First I created a Dataset:

from torch.utils.data import Dataset
class SquadDataset(Dataset):

    def __init__(self, encodings):
        self.encodings = encodings

    def __len__(self):
        return len(self.encodings)

    def __getitem__(self, idx):
        print(idx)
        return self.encodings[idx]

and then running the following minimal cript:

lst = [1, 3, 4, 5, 6, 7, 8, 9, 10]

d = SquadDataset(encodings = lst)

for _ in range(10):

    e = next(iter(d))

I get only a long list of zeros.

Shouldn’t idx be a random number?
Shouldn’t the method getitem call call before generating the number? Using a debugger I realized, that this is not the case (it does not call call but getitem directly)

You are recreating the iterator instead of calling next on it. This will work:

d = SquadDataset(encodings = lst)
iter_d = iter(d)
for _ in range(10):
    e = next(iter_d)

Output:

0
1
2
3
4
5
6
7
8
9
Traceback (most recent call last):

  Cell In[78], line 2
    e = next(iter_d)

StopIteration

Thanks,

but the problem was that I didn’t wrap the Dataset in the DataLoader class.

This worked and solved the problem:

data = DataLoader(SquadDataset, batch_size = 8)

...
iter_d = iter(data)
for _ in range(10):
    e = next(iter_d)
....

No, your approach won’t solve the actual issue of recreating the iterator as shown in my example and you are still returning the same samples defined by the batch_size, i.e. you are missing the last samples.
If you reduce the batch_size to 1, you are seeing the same issue:

data = DataLoader(SquadDataset(encodings = lst), batch_size = 1)
for _ in range(10):
    e = next(iter(data))
# 0
# 0
# 0
# 0
# 0
# 0
# 0
# 0
# 0
# 0  

I tried your solution.

It works.
But even my proposed solution works…

I’m going to recreate the file from scratch and then I report it to you.

Your solution is using a DataLoader would only work if batch_size >= num_samples, i.e. if you are returning all samples in a single next(iter(loader)) call. In your example you are never receiving the last list entry (10) and you can use my code snippet to see that recreating the iterator inside the loop is causing the issue.

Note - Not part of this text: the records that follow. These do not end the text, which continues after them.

{"compound": "ScGe2", "space_group": "Cmcm", "method": "r²SCAN", "atomic volume [Å3/atom]": 18.4}
{"compound": "rhombohedral Zn2Au2Pd", "space_group": "R-3m, #166", "method": "r²SCAN", "formation energy [eV per atom]": -0.33}
{"compound": "cubic Ca3GeO5", "space_group": "P-43m, #215", "method": "r²SCAN+rVV10", "atomic volume [Å3/atom]": 14.2}
{"compound": "trigonal SnGaSb", "space_group": "P-3m1, #164", "system": "uniaxially strained by +1.5% along [1-100]", "method": "OFR2", "electronic DOS in a window of about ±0.2 eV centered on the Fermi energy [states/eV per atom]": 0.026, "ΔE vs. the undeformed cell [meV/atom]": 1.517, "uniaxial normal stress (compression negative) [GPa]": 0.992}
{"compound": "tetragonal VTiSi", "space_group": "P4/nmm, #129", "method": "MACE-MPA-0 (machine-learned potential)", "atomic volume [Å3/atom]": 14.3}
{"compound": "orthorhombic TaAlO4", "space_group": "Cmmm, #65", "method": "HSE06", "calculated band gap [eV]": 3.44}
{"compound": "tetragonal Au2RhY", "space_group": "I4/mmm, #139", "method": "PBEsol", "electronic DOS in a window of about ±0.2 eV centered on the Fermi energy [states/eV per atom]": 0.309, "average v_F [10⁵ m/s]": 4.627, "G_VRH [GPa]": 57.89, "isotropic Young's modulus in the Voigt–Reuss–Hill (VRH) scheme [GPa]": 154.0, "elastic stiffness coefficient c11 [GPa]": 201.7, "elastic stiffness coefficient c12 [GPa]": 142.5}
{"compound": "tetragonal Ba2HFI2", "space_group": "P-4m2, #115", "system": "+1.6% strain along the [110] axis, no transverse cell relaxation", "method": "r²SCAN", "avg. NN distance r_NN [Å]": 3.006, "minimum first-shell coordination distance d_min of F [Å]": 2.717, "longest F bond length in the first coordination shell [Å]": 2.717}
{"compound": "orthorhombic Au5Mn", "space_group": "Cmmm, #65", "method": "r²SCAN", "formation energy [eV per atom]": -0.15}
{"compound": "monoclinic GaAlIn2P3As", "space_group": "Cm, #8", "system": "+1% (010) biaxial strain", "method": "r²SCAN", "ΔE vs. the undeformed cell [meV/atom]": 2.247, "average of the two in-plane principal stresses (tension taken as positive) [GPa]": 1.514}
{"compound": "Sc3Ti3In2", "space_group": "Amm2", "method": "HSE06", "remark": "doubtful", "formation energy [eV per atom]": -0.29}
{"compound": "tetragonal GaAuTe2", "space_group": "I-42d, #122", "system": "uniaxially strained by +1.2% along [110]", "method": "PBEsol", "ΔE vs. the undeformed cell [meV/atom]": 0.775, "uniaxial normal stress (compression negative) [GPa]": 0.701}
{"compound": "hexagonal ScSCl", "space_group": "P-6m2, #187", "method": "r²SCAN0", "calculated min. direct gap [eV]": 3.436}
{"compound": "CuGe4S2Se3", "space_group": "R3m", "method": "PBEsol", "wavenumber of the lowest-lying optical phonon at the Brillouin zone centre (negative if imaginary) [cm⁻¹]": 26.26}
{"compound": "Pd2AgCu3", "space_group": "P4/mmm", "method": "PET-OMat-S (machine-learned potential)", "remark": "without LO-TO splitting", "ω_max(Γ) [cm⁻¹]": 206}
{"compound": "HfTiIr2Ag2Ga2", "space_group": "P-4m2", "system": "on the lattice of HfTiIr2Cu2Ga2", "method": "PBEsol+DMFT", "maximum long-time d-shell magnetic moment in the paramagnetic phase [μ_B]": 0.148, "max. instantaneous d moment [μ_B]": 1.559, "quasiparticle mass enhancement": 1.052}
{"compound": "trigonal Al2GaNP2", "space_group": "P3m1, #156", "system": "+1% (0001) biaxial strain", "method": "r²SCAN", "remark": "without LO-TO splitting", "ω_max(Γ) [cm⁻¹]": 595}
{"compound": "tetragonal AlWNbTi", "space_group": "P4mm, #99", "system": "2.5 GPa", "method": "r²SCAN", "calculated band gap [eV]": 0.00}
{"compound": "cubic BiSnNb6", "space_group": "Pm-3, #200", "method": "MACE-MPA-0 (machine-learned potential)", "remark": "without LO-TO splitting", "ω_max(Γ) [cm⁻¹]": 196}
{"compound": "tetragonal V2SiO5", "space_group": "I41/amd, #141", "method": "r²SCAN", "magnetization M [μB/atom]": 0.50}
{"compound": "V3TiRh2", "space_group": "P4mm", "method": "r²SCAN", "mass per unit volume [g/cm3]": 8.151, "avg. NN distance r_NN [Å]": 2.573, "a-axis lattice constant [Å]": 2.994, "unit cell dimension c [Å]": 9.236, "average V-site bond length (first coordination sphere) [Å]": 2.760}
{"compound": "Ta2Mo3C2N3", "space_group": "P3m1", "method": "AM05", "electronic DOS in a window of about ±0.2 eV centered on the Fermi energy [states/eV per atom]": 0.212}
{"compound": "rhombohedral MoSrF6", "space_group": "R-3, #148", "method": "optB88-vdW", "remark": "doubtful: it includes the strain energy of another functional's geometry", "formation energy [eV per atom]": -3.16}
{"compound": "Fe6ZnSi", "space_group": "P4/mmm", "method": "r²SCAN", "atomic volume [Å3/atom]": 11.7}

I’m back here because I tried your way, but it does not deliver, what it is expected.
I mean:

  1. The method len is never called. Which is not the case using the code I posted above
  2. idx increase incrementally from 0 to the last element of the range. But idx should be a random number

Can you point me to the right direction?

  1. The __len__ attribute is used to initialize the sampler used in a DataLoader. I’m currently unsure if you are trolling or just show no interest in understanding why recreating the iterator inside a nested loop will not sample from the entire dataset. I’ve already posted code snippets which are executable and which you can copy/paste to run. With that being said, feel free to stick to your approach. For other users, please don’t use it as you approach will miss samples and make sure to create the iterator outside the sampling loop.

  2. Use shuffle=True in a DataLoader.